On Tuesday, 10/27, Habib Rahiab joined us as the first outside guest in YAF’s fall speaker series. Mr. Rahiab is a human rights activist who was forced to flee Afghanistan because of his work documenting human rights abuses and advocating that Afghan warlords implicated in past war crimes be brought to justice. He led Human Rights Watch projects to interview victims and prepare reports drawing attention to these issues (his report “Killing You Is a Very Easy Thing For Us To Do” is here), and he now works with the Iran Human Rights Documentation Center in New Haven.

Mr, Rahiab spoke about his personal struggles growing up in Afghanistan, witnessing the atrocities committed by the Communist regime, the mujahideen and the Taliban, and how these experiences influenced him to become a human rights activist.

After the fall of the Taliban, some of his early work involved gathering testimony from Afghan and Pakistani ex-detainees from Guantanamo, Bagram and black-site prisons. He described the terrible psychological state of these men, and his disbelief upon first hearing stories of sexual abuse.

Peace Before Justice?

Mr. Rahiab described how the international coalition’s choice to have a “light footprint” in Afghanistan influenced the developments of the last eight years. The overall presence was small, compared to post-conflict situations such as Bosnia and East Timor, and responsibilities were divided among many nations. The decision was made to focus on peace rather than justice, overlooking past atrocities in the interests of security and a quick withdrawal.
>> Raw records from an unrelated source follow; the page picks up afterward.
Machine-learning estimates (not first-principles results):

[ML-HSE06 hybrid DFT] K2Na3TlO4 in Pnnm: predicted band gap = 2.7 eV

# Machine-learning estimates for materials that may not exist (not first-principles results)

formula & symmetry & case & theory & remark & result \\
\hline
face-centered cubic platinum & - & dilute Se impurity & ML-r2SCAN & - & heat of solution with respect to the pure elemental solute 1.38 eV \\
DyTa3Se6 & P6322 & (0001) surface & ML-r2SCAN+rVV10 & - & specific surface energy 1.09 J m⁻² \\
aluminum germanide Al21Ge8 & I41/a, no. 88 & Ge–Al exchange defect, charge: 0 & ML-r2SCAN & - & E_f (close antisite pair) 0.29 eV \\
NiSi3/a-ZrO2 stack, with 7 O/nm² at the interface & - & - & ML-r2SCAN & a learned potential made the glass & ideal work of separation with unrelaxed surfaces 3.08 J m⁻² \\
indium bismuth platinum selenide In3Bi3PtSe11 & P-1, no. 2 & (100) face, from the bulk band edges & ML-r2SCAN+rVV10 & - & ionization potential 5.55 eV \\
Sr2GaSn2 & C2/m & - & ML-r2SCAN & - & predicted E_g 0.00 eV \\
CrSi2-type NbGe2(10-10)/half-Heusler ThNiSn(110) stack, lattice match 3 & - & - & ML-r2SCAN+rVV10 & this method failed a lab check & work of separation 2.63 J m⁻² \\
Ra12SiPb3O20 & I4/mcm, no. 140 & - & ML-r2SCAN & - & predicted E_g 1.38 eV \\
Rb3Au3Mg4 & P-3m1 & (10-13) surface & ML-r2SCAN & - & work function 2.46 eV \\
DyMnB & P4/nmm & (103) surface & ML-r2SCAN+rVV10 & - & specific surface energy 1.72 J m⁻² \\
intermetallic Zn5Ta2 & Ibam, no. 72 & - & ML-r2SCAN & - & plasma frequency 4.10 eV \\
Y2O2S & C2/m & - & ML-r2SCAN+rVV10 & - & E_f -3.51 eV per atom \\
Na2HTeSO5F3 & P21/c, no. 14 & - & ML-r2SCAN & - & effective mass of holes 14.0 m_e \\
intermetallic Nb3Au & Fm-3m, no. 225 & (331) face & ML-r2SCAN & - & work function 4.17 eV \\
Pd8Sc2Mg & C2/m & (51-1) surface & ML-r2SCAN & - & work function 4.39 eV \\
ScZnTi(AsO4)3 & R3, no. 146 & neutral oxygen vacancy (V_{O}), O-rich regime & ML-r2SCAN & - & defect formation enthalpy ΔH_f 2.18 eV \\
amorphous germanium-selenium (26 at.% Ge and 74 at.% Se) & - & - & an ML model of a learned potential & - & density ρ 3.88 g/cm^3 \\
Hf8Zr7TiAs16 & P-62m & - & ML-r2SCAN & - & room-temperature resistivity 53 μΩ·cm \\
cesium silver oxide CsAgO & I4/mmm, no. 139 & strontium-for-silver substitution (Sr_{Ag}), in the growth limit that most favours this defect & ML-r2SCAN+rVV10 with HSE06 band edges & further charges may be stable & midgap formation energy 2.54 eV \\
S4Au5Zn & R-3, no. 148 & - & ML-r2SCAN & - & plasma frequency 2.35 eV \\
CaLaNi2Ge2 & P-3m1 & (10-10) surface & ML-r2SCAN & - & specific surface energy 1.39 J m⁻² \\
In2CrWO8 & Cmmm & - & ML-r2SCAN+U, with HSE06's ε∞ & - & static dielectric constant ε_0 37.7 \\
B3 BeTe(110)/orthorhombic OsAs2(101) & - & - & ML-r2SCAN+rVV10 with HSE06 band edges & - & valence band offset (BeTe relative to OsAs2) -0.34 eV \\
Sr2Mg3Al & P63/mmc & (10-10) surface & ML-r2SCAN & - & work function 2.68 eV \\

Along with the failure to build state institutions came the failure to create economic development. Mr Rahiab recounted how, when expectations were high, Iranians joked that they would have to migrate to Afghanistan for jobs, instead of the other way around. However, people now find it easier to make a living by joining the Taliban. The insurgency can promise money in this life, and heaven in the next, while the government can promise neither.

On Security Forces:

Asked whether he was concerned about abuses in the Afghan security forces, he said that, while corruption and incapacity are widespread, there is respect for the official forces, and that they do not pose the human rights issues that private militias do.

The use of private security by international groups is also a serious problem. It undermines structures of accountability and creates inequality in protection. It is fundamentally unjust when private contractors turn a blind eye to robberies taking place around them because only foreigners can pay to guard their property.

On the Current Decisions to Be Made:

Mr. Rabiab supports holding the run-off election. The election is important not for Karzai’s legitimacy, but the legitimacy of the democratic project. Something must be done to restore faith in elections as a system after the fraudulent first round of voting.

His suggestion for today is to focus the most money on the provinces that are stable enough for it to do some good. If Kabul were a model of order and prosperity, it would demonstrate an incentive to stop fighting the government. As it is, people in the north and center of the country feel like they should set off bombs in order to get attention and development.

On the Shia Family Law

The question period ended with a discussion of the Shia family law, which came under fire last year for legalizing marital rape. According to Mr. Rabiab, the law must be seen in the context of the political maneuvering surrounding the election. It was drafted by the most conservative clerics, and is not representative of the actual lived rights of Shia women. However, it enjoys broad support because for the first time the law establishes Shia as an official religion. Hazara generally defend the government because they have the most to gain from the new system.

Our deep thanks to Mr. Rahiab, and to everyone who attended.

One response to “Human Rights and Afghanistan

  1. “If Kabul were a model of order and prosperity, it would demonstrate an incentive to stop fighting the government.”

    That sounds a lot like what the governor of Bamiyan, Habiba Sarobi always says about her province. When we’re spending 2-3 times Afghanistan’s GDP annually in the country, you would think we could do more to make cooperating with us economically attractive.